TACLOBAN CITY-Indescribable feelings.
That’s how the parish priest of Balangiga in Eastern Samar feels with the return of the bells taken from the town’s Church belfry 117 years by the American soldiers to their town.
Fr. Serafin Tybaco, Jr., parish priest of the San Lorenzo Martir, said that whatever he feels right now is sure how the people of Balangiga, more than 98 kms away from this city, feels.
“It’s really overwhelming and indescribable feelings that finally the long wait is over,” Tybaco, reach on his mobile phone, said.
On Wednesday (Thursday in the Philippines), US Defense Sec. James Mattis led in the send-off ceremony, dubbed as ‘Veteran Remembrance Event,’ of the two bells at the FE Warren Air Force Base in Wyoming.

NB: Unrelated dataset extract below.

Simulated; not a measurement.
{"formula": "Ti2AuIn", "space_group": "P4/mmm", "property": "magnetic ordering temperature, exchange couplings and magnons", "method": {"name": "r²SCAN linear response, with a classical Monte Carlo", "program": "The DFT code and UppASD 6.0.2"}, "notes": ["The spins are turned slightly, with all the electrons free to relax, and the energy is mapped on E = −Σ J e·e over pairs of unit vectors, so a positive J favours parallel spins.", "The response is on a k-mesh of 1,296 points, with 52 empty bands and a smearing of 0.1 eV.", "The model leaves out anisotropy, which can hold a collinear order against a small gain.", "The Curie–Weiss temperature is much rougher than an ordering temperature, and can have the wrong sign where couplings compete.", "A coupling's neighbours are the number of such pairs that an atom of its first site has, on average.", "The values leave out spin–orbit coupling.", "The remaining notes are on the crystal's structure and ground state.", "r²SCAN can give a metal moments that are too large, or that the real one lacks, and can choose the wrong order."], "caution": "Some of these results are doubtful; see the notes after them.", "structure": {"cell": {"a": 4.09, "c": 4.278}, "sites": [["Ti", "2e", 0, 0.5, 0.5], ["Au", "1a", 0, 0, 0], ["In", "1c", 0.5, 0.5, 0]], "relaxed_in": "r²SCAN", "starting_structure": "a calculated one from the Alexandria database"}, "values": {"curie_temperature_K": null, "mean_field_temperature_K": null, "curie_weiss_temperature_K": 388, "model_keeps_the_order": false, "magnon_bandwidth_meV": null, "mean_spins_with_what_they_induce_μB": {"Ti": 1.11}, "chief_couplings": [{"pair": "Ti–Ti", "distance_Å": 2.89, "neighbours": 4, "J_meV": 33.2}, {"pair": "Ti–Ti", "distance_Å": 4.09, "neighbours": 2, "J_meV": -8.3}, {"pair": "Ti–Ti", "distance_Å": 4.09, "neighbours": 2, "J_meV": -5.7}, {"pair": "Ti–Ti", "distance_Å": 5.16, "neighbours": 8, "J_meV": -2.1}, {"pair": "Ti–Ti", "distance_Å": 5.78, "neighbours": 4, "J_meV": 0.9}, {"pair": "Ti–Ti", "distance_Å": 5.92, "neighbours": 4, "J_meV": 0.9}, {"pair": "Ti–Ti", "distance_Å": 5.92, "neighbours": 4, "J_meV": 0.5}, {"pair": "Ti–Ti", "distance_Å": 7.75, "neighbours": 16, "J_meV": 0.49}]}, "ground_state": {"method": "r²SCAN", "program": "dft", "energy_above_hull_meV_per_atom": 0, "magnetic_order": "ferromagnetic", "kind_of_order_is_decided_in_this_method": false}, "notes_on_the_results": {"notes": ["In this calculation it is a metal.", "All of one atom's couplings add up to: Ti +100 meV. The model fades them out between 7 and 14 Å, and each sum is of the faded ones, though the chief couplings are given whole.", "Cooled in UppASD, the model ends in a spiral with a period of about 13 Å, 2.4 meV per spin below this order. That gain is 4.6% of the cooled state's energy. In that state the Ti–Ti pairs at 5.16 Å that are parallel in this order have a mean cosine of −0.50, and the Ti–Ti pairs at 7.75 Å that are parallel in this order have a mean cosine of −0.50.", "In a classical Monte Carlo (UppASD) the cooled state orders at 137 K, against 407 K in mean field. Since that state isn't the collinear order that was calculated, neither of its temperatures is given as a value. Couplings from small turns may not hold so far from the calculated order, so they suggest only that turning some spins would lower it. Moments this small change their size as they turn, which the model leaves out, so the temperatures may be wrong by a factor of two or more.", "The remaining notes are on the crystal's structure and ground state.", "The magnetic order is undecided, since the lowest states are too close to rank with confidence."]}, "run_times": {"this_property": ["r²SCAN single point (4 atoms, 200 k-points, spin-polarised, light settings): 7 s on 4 vCPUs (AMD EPYC).", "r²SCAN single point with exchange couplings (4 atoms, 1,296 k-points, spin-polarised): 3.5 min on 16 vCPUs (AMD EPYC).", "UppASD, classical Heisenberg Monte Carlo temperature scan with the model's ground state (2 spins and 314 couplings per cell, supercells of some thousands of spins): 65 s on 16 vCPUs (AMD EPYC).", "Together these used 73 vCPU-minutes."]}}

Also present was Wyoming Governor Matthew Head.
The Philippine delegation was led by Ambassador Jose Manuel Romualdez.
Tybaco said that while he is not a native of Balangiga, he shares the strong emotions now being felt by the locals on the return of the historic bells.
“They have waited for the return of the bells for so long, for 117 years now and no living resident of the town has perhaps seen the (real bells)except in Facebook or pictures,” Tybaco, who is a native of Taft, Eastern Samar, said.
“So everybody is eager to see the bells,” he added.
Tybaco, as parish priest of the town for four years now, played an active role for the call in returning the bells taken by the American forces on September 28,1901.
He could not give details as to plans once the bells would be repatriated back to Balangiga saying meetings are still on going.
The parish priest, however, said that the bells would be placed at the Church grounds for a public viewing.
Rolando Borrinaga, a local historian and member of the also a member of the Committee on Historical Research of National Commission for Culture and the Arts (NCCA), said that the Balangiga Bells would be returned to the country by ‘mid-December’ of this year.
“The target date is still mid-December but there might be some delay because of the holidays in the US and some other contingent factors,” Borrinaga said.
The bells were used by the Filipino resistance fighters to signal their attack against the American forces assigned in Balangiga town.
At least 54 American soldiers were killed and 18 others were wounded in the attack.
An outraged Gen. Jacob Smith deployed 180 soldiers on Sept.29,1901 and ordered them to turn the town into a ‘howling wilderness’ where every Filipino male, at least 11 years old and capable of carrying firearms, was killed while communities were burned down.
The American soldiers took the bells as their war trophies.